= Exercise aim =
The data is to be transcribed in full, with nothing missed.

= Data shown =
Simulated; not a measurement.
{"formula": "WMoCr", "space_group": "P3m1", "property": "Bader charges", "method": {"name": "r²SCAN, with Bader's analysis of the density", "program": "our DFT code", "known_error": "In our tests on over 100 crystals, our DFT code's and VASP's mean charges of an element differed by 0.01 e in the median, and by about 0.3 e at most, in perchlorates, where our DFT code's match a calculation with all the electrons."}, "notes": ["Sites are numbered by element in the order of the structure's list, and are given only where an element's atoms differ by 0.05 e or more.", "A Bader charge is not an oxidation state: in a salt it's usually smaller, and in an alloy it also counts how the atoms share the space.", "Our own script averages the atoms' charges, and gives any maximum of the density on a bond between two like atoms of a non-metal or metalloid to those atoms.", "Electrons between the atoms, as in an electride, count as an atom's unless the density has a maximum there.", "The values leave out spin–orbit coupling.", "The remaining notes are on the crystal's structure and ground state.", "r²SCAN puts the magnetic metals Cr, Fe and Co too low in energy beside many of their compounds, so one that has been made can seem unstable, most of all where that element is among its competing phases."], "caution": "The crystal's structure or ground state is in some doubt; see the notes after the results.", "values": {"mean_charges_e": {"W": -0.25, "Mo": -0.03, "Cr": 0.28}, "charges_of_unlike_sites_e": {"Mo1": -0.09, "Mo2": 0.03}, "mean_basin_volumes_Å3": {"W": 16.9, "Mo": 15.1, "Cr": 11.1}}, "structure": {"cell": {"a": 4.33, "c": 5.32}, "sites": [["W", "1a", 0, 0, 0], ["W", "1b", "1/3", "2/3", 0.3237], ["Mo", "1a", 0, 0, 0.4996], ["Mo", "1c", "2/3", "1/3", 0.6719], ["Cr", "1b", "1/3", "2/3", 0.8355], ["Cr", "1c", "2/3", "1/3", 0.161]], "relaxed_in": "r²SCAN", "starting_structure": "a calculated one from the Alexandria database"}, "ground_state": {"method": "r²SCAN", "program": "our DFT code", "energy_above_hull_meV_per_atom": 143, "magnetic_order": "ferromagnetic"}, "notes_on_the_results": {"notes": ["The remaining notes are on the crystal's structure and ground state.", "DFT often gives a metal weak moments that the real one lacks, so this one's may not be real."]}, "run_times": {"this_property": ["Our DFT code, r²SCAN single point with Bader charges (6 atoms, 1,152 k-points, spin-polarised): 2.2 min on 4 vCPUs (Intel Xeon)."]}}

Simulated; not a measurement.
{"formula": "TiW5", "space_group": "Cmmm", "property": "surface energy and work function", "of": {"face": "(0 1 0)", "terminations": ["2 W, with 2 W at 1.55 Å beneath it as cut", "TiW, with 2 W at 1.60 Å beneath it as cut"]}, "method": {"name": "r²SCAN on a slab", "program": "dft", "known_error": "In our r²SCAN tests, work functions were 0.2 eV too low on average and up to 0.7 (37 faces of 16 crystals), and five elements' mean surface energies within 21% of measurement; compounds' are untested."}, "notes": ["The surface stress is rough: in our test on one face of a metal, it went from 0.8 to 1.9 N/m with the mesh and the thickness.", "The cut breaks 35.1 W–W (2.74 to 3.22 Å) and 25.1 Ti–W (2.74 to 3.14 Å) bonds per nm², for the two new faces together.", "The slab's two sides differ, so its energy and stress are their means, and any pair of numbers is in the order of the terminations.", "The slab is bare and stoichiometric. A learned potential (PET-OMat) chose its cut and starting positions, from which r²SCAN relaxed it, with its middle held. A reconstruction may have been missed, and no other thickness was tried.", "The values leave out spin–orbit coupling."], "caution": "The crystal's structure or ground state is in some doubt; see the notes after the results.", "values": {"mean_surface_energy_J_per_m2": 3.85, "work_function_eV": [4.07, 3.86], "mean_tensile_surface_stress_averaged_over_directions_N_per_m": 2.6, "outer_atoms_move_out_from_slab_middle_A": [{"W": -0.13}, {"W": -0.2, "Ti": 0.05}]}, "structure": {"cell": {"a": 4.466, "b": 9.499, "c": 4.468}, "sites": [["Ti", "2a", 0, 0, 0], ["W", "2c", 0.5, 0, 0.5], ["W", "4i", 0, 0.3303, 0], ["W", "4j", 0, 0.1674, 0.5]], "relaxed_in": "r²SCAN", "starting_structure": "a guess, made by putting other elements into another crystal's structure, and relaxing or resizing it with learned potentials", "slab": {"atoms": 18, "thickness_A": 14.2, "surface_cell": {"a": 4.47, "b": 4.47, "gamma": 90.0}}}, "ground_state": {"method": "r²SCAN", "program": "dft", "energy_above_hull_meV_per_atom": 0, "magnetic_order": "none"}, "notes_on_the_results": {"notes": ["The remaining notes are on the crystal's structure and ground state.", "Learned potentials relaxed some other structures of this formula and put them higher, and DFT didn't calculate them, so one may still be lower."]}, "run_times": {"this_property": ["The learned potential PET-OMat, first guess at the structure, which DFT may not use (6 atoms): 12 s on 4 vCPUs (AMD EPYC).", "The learned potential PET-OMat, screening and relaxations of candidate slabs, 4 runs (at most 112 atoms): from 23 s (1 face) to 1.9 min (14 faces) on 16 vCPUs, summing to 3.1 min.", "r²SCAN relaxation in a fixed cell, 4 runs (cell with vacuum): from 27 s (24 atoms, 81 k-points, 6 steps) to 1.8 min (48 atoms, 36 k-points, 5 steps) on 16 vCPUs, summing to 3.6 min.", "r²SCAN single point, 8 runs: from 11 s (6 atoms, 2,535 k-points) to 2.0 min (48 atoms, 78 k-points, cell with vacuum) on 16 vCPUs (Intel Xeon), summing to 6.8 min.", "Together these used 3.6 vCPU-hours.", "These runs were for 4 cuts of its faces together."]}}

= Response for this exercise =
Simulated; not a measurement.
{"formula": "WMoCr", "space_group": "P3m1", "property": "Bader charges", "method": {"name": "r²SCAN, with Bader's analysis of the density", "program": "our DFT code", "known_error": "In our tests on over 100 crystals, our DFT code's and VASP's mean charges of an element differed by 0.01 e in the median, and by about 0.3 e at most, in perchlorates, where our DFT code's match a calculation with all the electrons."}, "notes": ["Sites are numbered by element in the order of the structure's list, and are given only where an element's atoms differ by 0.05 e or more.", "A Bader charge is not an oxidation state: in a salt it's usually smaller, and in an alloy it also counts how the atoms share the space.", "Our own script averages the atoms' charges, and gives any maximum of the density on a bond between two like atoms of a non-metal or metalloid to those atoms.", "Electrons between the atoms, as in an electride, count as an atom's unless the density has a maximum there.", "The values leave out spin–orbit coupling.", "The remaining notes are on the crystal's structure and ground state.", "r²SCAN puts the magnetic metals Cr, Fe and Co too low in energy beside many of their compounds, so one that has been made can seem unstable, most of all where that element is among its competing phases."], "caution": "The crystal's structure or ground state is in some doubt; see the notes after the results.", "values": {"mean_charges_e": {"W": -0.25, "Mo": -0.03, "Cr": 0.28}, "charges_of_unlike_sites_e": {"Mo1": -0.09, "Mo2": 0.03}, "mean_basin_volumes_Å3": {"W": 16.9, "Mo": 15.1, "Cr": 11.1}}, "structure": {"cell": {"a": 4.33, "c": 5.32}, "sites": [["W", "1a", 0, 0, 0], ["W", "1b", "1/3", "2/3", 0.3237], ["Mo", "1a", 0, 0, 0.4996], ["Mo", "1c", "2/3", "1/3", 0.6719], ["Cr", "1b", "1/3", "2/3", 0.8355], ["Cr", "1c", "2/3", "1/3", 0.161]], "relaxed_in": "r²SCAN", "starting_structure": "a calculated one from the Alexandria database"}, "ground_state": {"method": "r²SCAN", "program": "our DFT code", "energy_above_hull_meV_per_atom": 143, "magnetic_order": "ferromagnetic"}, "notes_on_the_results": {"notes": ["The remaining notes are on the crystal's structure and ground state.", "DFT often gives a metal weak moments that the real one lacks, so this one's may not be real."]}, "run_times": {"this_property": ["Our DFT code, r²SCAN single point with Bader charges (6 atoms, 1,152 k-points, spin-polarised): 2.2 min on 4 vCPUs (Intel Xeon)."]}}

Simulated; not a measurement.
{"formula": "TiW5", "space_group": "Cmmm", "property": "surface energy and work function", "of": {"face": "(0 1 0)", "terminations": ["2 W, with 2 W at 1.55 Å beneath it as cut", "TiW, with 2 W at 1.60 Å beneath it as cut"]}, "method": {"name": "r²SCAN on a slab", "program": "dft", "known_error": "In our r²SCAN tests, work functions were 0.2 eV too low on average and up to 0.7 (37 faces of 16 crystals), and five elements' mean surface energies within 21% of measurement; compounds' are untested."}, "notes": ["The surface stress is rough: in our test on one face of a metal, it went from 0.8 to 1.9 N/m with the mesh and the thickness.", "The cut breaks 35.1 W–W (2.74 to 3.22 Å) and 25.1 Ti–W (2.74 to 3.14 Å) bonds per nm², for the two new faces together.", "The slab's two sides differ, so its energy and stress are their means, and any pair of numbers is in the order of the terminations.", "The slab is bare and stoichiometric. A learned potential (PET-OMat) chose its cut and starting positions, from which r²SCAN relaxed it, with its middle held. A reconstruction may have been missed, and no other thickness was tried.", "The values leave out spin–orbit coupling."], "caution": "The crystal's structure or ground state is in some doubt; see the notes after the results.", "values": {"mean_surface_energy_J_per_m2": 3.85, "work_function_eV": [4.07, 3.86], "mean_tensile_surface_stress_averaged_over_directions_N_per_m": 2.6, "outer_atoms_move_out_from_slab_middle_A": [{"W": -0.13}, {"W": -0.2, "Ti": 0.05}]}, "structure": {"cell": {"a": 4.466, "b": 9.499, "c": 4.468}, "sites": [["Ti", "2a", 0, 0, 0], ["W", "2c", 0.5, 0, 0.5], ["W", "4i", 0, 0.3303, 0], ["W", "4j", 0, 0.1674, 0.5]], "relaxed_in": "r²SCAN", "starting_structure": "a guess, made by putting other elements into another crystal's structure, and relaxing or resizing it with learned potentials", "slab": {"atoms": 18, "thickness_A": 14.2, "surface_cell": {"a": 4.47, "b": 4.47, "gamma": 90.0}}}, "ground_state": {"method": "r²SCAN", "program": "dft", "energy_above_hull_meV_per_atom": 0, "magnetic_order": "none"}, "notes_on_the_results": {"notes": ["The remaining notes are on the crystal's structure and ground state.", "Learned potentials relaxed some other structures of this formula and put them higher, and DFT didn't calculate them, so one may still be lower."]}, "run_times": {"this_property": ["The learned potential PET-OMat, first guess at the structure, which DFT may not use (6 atoms): 12 s on 4 vCPUs (AMD EPYC).", "The learned potential PET-OMat, screening and relaxations of candidate slabs, 4 runs (at most 112 atoms): from 23 s (1 face) to 1.9 min (14 faces) on 16 vCPUs, summing to 3.1 min.", "r²SCAN relaxation in a fixed cell, 4 runs (cell with vacuum): from 27 s (24 atoms, 81 k-points, 6 steps) to 1.8 min (48 atoms, 36 k-points, 5 steps) on 16 vCPUs, summing to 3.6 min.", "r²SCAN single point, 8 runs: from 11 s (6 atoms, 2,535 k-points) to 2.0 min (48 atoms, 78 k-points, cell with vacuum) on 16 vCPUs (Intel Xeon), summing to 6.8 min.", "Together these used 3.6 vCPU-hours.", "These runs were for 4 cuts of its faces together."]}}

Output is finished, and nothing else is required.